DOCUMENT EXTRACT
The Defense And Plaintiffs' Rebuttal
Given the centrality of the concept of "effective control" to the application of the doctrine of command responsibility, defendants not surprisingly
argued in both cases that the civil war in their country had created a state of
chaos that rendered it impossible for them to know what their subordinates
were doing or to be able to intervene to prevent abuses or punish perpetrators. This defense proved successful in the Ford case, as statements by
jurors to the press indicate that they determined that the plaintiffs had not
met their burden of proving that the generals had "effective control" over
the subordinates who committed the churchwomen's murders.

WHAT IS BEING ASKED
According to the passage on the command responsibility defense, in which case did the defense prove successful?

DATA FOR REVIEW

Calculated properties

Zn3STe2 [No. 21], -1.2% biaxial strain in the (001) plane by DFT (PBEsol) -> volume 24.4 Å3/atom
CaPbTi2O5S [No. 38] by PET-OMat-S (machine-learned potential) -> volume 15.2 Å3/atom
K2TaNbO6 [No. 160] by RPBE -> volume 13.6 Å3/atom
alpha-NaS [No. 189], +1% uniaxial strain along [11-20] by DFT (PBEsol) -> volume 22.0 Å3/atom; vs expt.: unstrained NaS (R-3m): volume = 26.23 Å³/atom (diffraction)
Os [No. 194] by PET-MAD-S 1.6 (machine-learned potential) -> volume 14.1 Å3/atom; vs expt.: volume = 13.98 Å³/atom (diffraction)
Cs2Se [No. 194] by PBE+D3(BJ) -> volume 40.4 Å3/atom
Pb2HfTiO6 [No. 25], -0.8% biaxial strain in the (001) plane by MACE-MPA-0 (machine-learned potential) -> volume 14.0 Å3/atom
LaGaAs [No. 119] by DFT (PBEsol) -> volume 23.0 Å3/atom
MgCd2STe2 [No. 44], +2% biaxial strain in the (100) plane by PET-OMat-S (machine-learned potential) -> volume 32.4 Å3/atom
zincblende GaN [No. 216], -1.2% biaxial strain in the (001) plane by CHGNet 0.3.0 (machine-learned potential) -> volume 11.6 Å3/atom; vs expt.: unstrained GaN (P63mc): volume = 11.52 Å³/atom (diffraction)
Zn2SSe [No. 160], at 3 GPa by Stillinger-Weber (force field) -> volume 20.7 Å3/atom
ScInAl2As4 [No. 156], -0.75% biaxial strain in the (0001) plane by DFT-LDA -> volume 24.6 Å3/atom
SnSiO4 [C2] by SevenNet-l3i5 (machine-learned potential) -> volume 18.5 Å3/atom
lonsdaleite (C) [P63/mmc] by PET-OMat-S (machine-learned potential) -> volume 5.7 Å3/atom; vs expt.: volume = 5.56 Å³/atom (diffraction)
lithium niobate-type ZnGeO3 by DFT (PBEsol) -> volume 9.6 Å3/atom
Si5C [I-4m2], -1% uniaxial strain along [001] by r2SCAN meta-GGA -> volume 16.4 Å3/atom
LiHV2O6 [No. 146], at 1.5 GPa by DFT (PBEsol) -> volume 8.5 Å3/atom
Ga3AsSb2 [P3m1] by CHGNet 0.3.0 (machine-learned potential) -> volume 27.7 Å3/atom
MgPbS2 [R3m] by r2SCAN+rVV10 -> volume 27.8 Å3/atom
AgScF4 [No. 123], at 4 GPa by DFT (PBEsol) -> volume 15.9 Å3/atom
W3MoS4Te4 [No. 156], +2% biaxial strain in the (0001) plane by rev-vdW-DF2 -> volume 22.0 Å3/atom
AlB3N4 [No. 25], at 4.5 GPa by GFN1-xTB (tight binding) -> volume 9.2 Å3/atom
CuAu-ordered InGaSb2 [No. 115] by PET-OMat-S (machine-learned potential) -> volume 33.2 Å3/atom
NiO8ICl [R3] by rVV10 -> volume 14.2 Å3/atom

Compound; Space group; Case; Method; Result
BiSbTe₃; P3m1, No. 156; -; r2SCAN+rVV10; "crystal density 6.87 g cm⁻³; formation energy with respect to competing phases 7 meV per atom; E_coh 2.76 eV/atom"
Zr₂CdO; P6₃/mmc, No. 194; -; r²SCAN; "crystal density 7.43 g cm⁻³; formation energy with respect to competing phases 170 meV per atom; E_coh 5.18 eV/atom; DOS at E_F 0.43 per eV per atom"
TiSiO₄; Pnma, No. 62; -; r²SCAN; "crystal density 1.71 g cm⁻³; E_coh 6.53 eV/atom"
HfPd₆SnH; P4mm, No. 99; without spin polarization; r²SCAN; "crystal density 11.96 g cm⁻³; E_coh 4.65 eV/atom; DOS at E_F 0.321 per eV per atom"
Cs₄RbBiNbO₃; P2₁/c, No. 14; -; r2SCAN+rVV10; "crystal density 4.36 g cm⁻³; formation energy with respect to competing phases 75 meV per atom; E_coh 3.76 eV/atom"
Zr2CdN; P63/mmc; -; GGA-PBEsol; "crystal density 7.51 g cm⁻³; formation energy with respect to competing phases -4 meV per atom; DOS at E_F 0.41 per eV per atom"
InCrNbO₇; P3̄, No. 147; -; r2SCAN+rVV10; "crystal density 4.65 g cm⁻³; formation energy with respect to competing phases 64 meV per atom; E_coh 5.47 eV/atom"
CsNd12Te14; Pmm2; -; r2SCAN+rVV10; "crystal density 6.33 g cm⁻³; formation energy with respect to competing phases 27 meV per atom; DOS at E_F 0.46 per eV per atom"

DFT results

Calculations on Ge5Se8Sn3 (space group Cm) (Cm ordering, 25% unlike pairs) with HSE06 (remark: doubtful: it includes the strain energy of another functional's geometry) yield an energy difference ΔE with respect to the Cm arrangement having 75% dissimilar-atom pairs of 2.836 meV/atom.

Computed values

Crystal	System	Theory	min. optical phonon freq. at Γ (imag. as negative) [cm-1]
TiGePTe2	sheet, -1% biaxial strain in its plane	PET-OMat-S (machine-learned potential)	22.29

Calculated properties

Crystal & System & Method & Remark & Result \\
\hline
gas-phase bond fission of PtO$_{3}$ yielding PtO$_{2}$ + O & - & PBE0-D3(BJ)//ωB97X-D3(BJ) & not checked against measurements & BDE(0 K) 2.66 eV \\
dissociative electron ionisation of an isolated InOF molecule giving neutral InF, O⁺ and 2 outgoing electrons & - & CCSD(T)//ωB97X-D3(BJ) & not checked against measurements & thermodynamic energy threshold E$_{thr}$ at 0 K 15.53 eV \\
Rh(cyclo[C(CHCH3)CHCHCHCH]) adsorbed on Rh(111) precovered with 4.0 N per nm² & 1.01 nm² cell & rev-vdW-DF2 & - & net QTAIM charge on the adsorbate 0.44 e; ΔWF on adsorption -1.43 eV; harmonic ν$_{max}$ of the adsorbate 3154 cm⁻¹ \\
freestanding Al$_{2}$O$_{3}$ thin film with (100) surfaces and 6 cation layers derived from the bulk θ structure (C2/m) & indexing cell 11.8 × 2.9 × 5.6 Å, surface cell 2×1, HCl coverage per face: 2 per 33 Å² & r2SCAN+rVV10 & not checked against measurements & avg. cation Bader charge, cation layer no. 1 from surface, avg. of both faces 2.50 e; avg. cation Bader charge, cation layer no. 2 from surface, avg. of both faces 2.50 e; avg. cation Bader charge, cation layer no. 3 from surface, avg. of both faces 2.50 e \\
conversion of surface-bound cyclo[C(O)CH$_{2}$CHCHCHCH$_{2}$CH$_{2}$CH] to cyclo[C(O)CH$_{2}$CHCHCHCHCH$_{2}$CH] by O adatoms, with OH* as co-product, on Cu(111) & - & r2SCAN+rVV10//rev-vdW-DF2 & the same calculation in rev-vdW-DF2 missed its lab check & E$_{act}$ vs. separately adsorbed reactants 0.61 eV \\
GeH$_{4}$ adsorbed on monolayer WSe$_{2}$ (freestanding) & non-dissociative adsorption, θ = 0.66 nm⁻² & r2SCAN+rVV10 & - & net atoms-in-molecules (Bader) charge on the adsorbate 0.00 e; adsorption-induced vacuum level shift -0.02 eV \\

TASK RESULT
The Ford case.